Just about every blogger can identify with the frustration. You write an article that is kind and well-reasoned and, at least in your estimation, displays the fruit of the Spirit’s work in your life. With some excitement you share this article with the world and, yet, within minutes, you face a barrage of comments that immediately turn it into a battlefield. The entire tone changes from kindness to all-out warfare. While bloggers have rightly been criticized for being too negative at times, blog commenters can be equally ruthless. You don’t have to keep a blog to be a large part of the problem.
A reader recently sent an email in which he identified just this issue in Christian blogs.
While the content of the articles of the blogs I read is usually discerning, gracious, loving, and “seasoned with salt, giving grace to those who hear”, the comment threads are commonly not NEARLY marked by the same Christlike characteristics, but are rather characterized by sarcasm, anger, backbiting, and sometimes, what even appears to be out and out hatred.
I’d like to address this briefly today in the hope that I can help us all think well about how we interact online.
One of the strange realities of the Internet is that it gives us the illusion of being somewhere together, and yet at the same time it dehumanizes us. We speak of the Internet as “cyberspace“–a space or place where we go and gather. We tacitly understand that the Internet provides a level of interactivity that was not present in many of our previous means of communication. And yet even as we believe that we are actually somewhere together, we ignore the rules that govern the way we communicate when we are face-to-face. In this relationship mediated by computers and blogs, kindess, gentleness and self-control seem irrelevant.
Do you see the tension here? We feel like we are together in a real relationship, and yet we dehumanize the person we communicate with. This leads to exactly the kind of ugliness that reader identified.
There is one part of the problem. The second part of the problem is much older than the Internet: We underestimate the power and importance of our words.
Proverbs warns us of the power of the tongue, which is to say, the power of our words: “Death and life are in the power of the tongue, and those who love it will eat its fruits” (Proverbs 18:21). Bruce Waltke’s comments are insightful:
The deadly tongue disrupts community and by its lethal power isolates its owner from community and kills him . The life- giving tongue creates community and by its vitality gives its possessor the full enjoyment of the abundant life within the community.
People who understand the power of the tongue us their words carefully and thoughtfully. “They search for chaste expression and precise meaning, and they have an end in view which they will reach because they know what language is for and how it can best be used to achieve its purpose.” Yet this is hardly what you expect when reading blog comments.
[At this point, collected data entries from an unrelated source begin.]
Values estimated by a neural network for materials that may not exist

Crystal & Symmetry & Theory & Result \\
\hline
Ba10VGa7Cu2S12N4 & C2/c & ML-r2SCAN & electronic permittivity by r2SCAN 6.4 \\
BiPt & P6$_{3}$/mmc, No. 194 & ML-r2SCAN & resistivity at 300 K 13 μΩ cm \\
CuSc$_{2}$O$_{4}$ & P4/ncc, No. 130 & ML-HSE06 & estimated band gap 3.3 eV \\
Ca2IrB10 & Pbam & ML-r2SCAN & plasma frequency 2.5 eV \\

What Scripture teaches in both the Old Testament and the New is that everything you say online, just like everything you say in your home and church and workplace, is a reflection of your heart. The Bible tells us time and again that the tongue is connected to the heart. The words that come out of your mouth simply reflect what’s going on at a spiritual level. This is equally true of the words that fly off your fingers when you are tapping away at a keyboard. Angry and bitter words are necessarily the product of an angry and bitter heart.
So we are dealing with a two-part problem: We underestimate the power of our words and this allows us to misuse them. Meanwhile, the Internet enhances our ability and even our desire to use words carelessly. And before we know it, we are leaving harsh, angry, unkind, sarcastic comments on blogs.
Can I propose that the solution is actually very simple? I think Christians can be prone to complicating the solutions. Maybe the solution to this problem is as simple as just growing up. So much of the Christian life comes down to maturity–to believing what the Bible says, accepting it, and obeying it. Can’t we just believe that our words are as powerful as Scripture says they are and allow that to then change our behavior?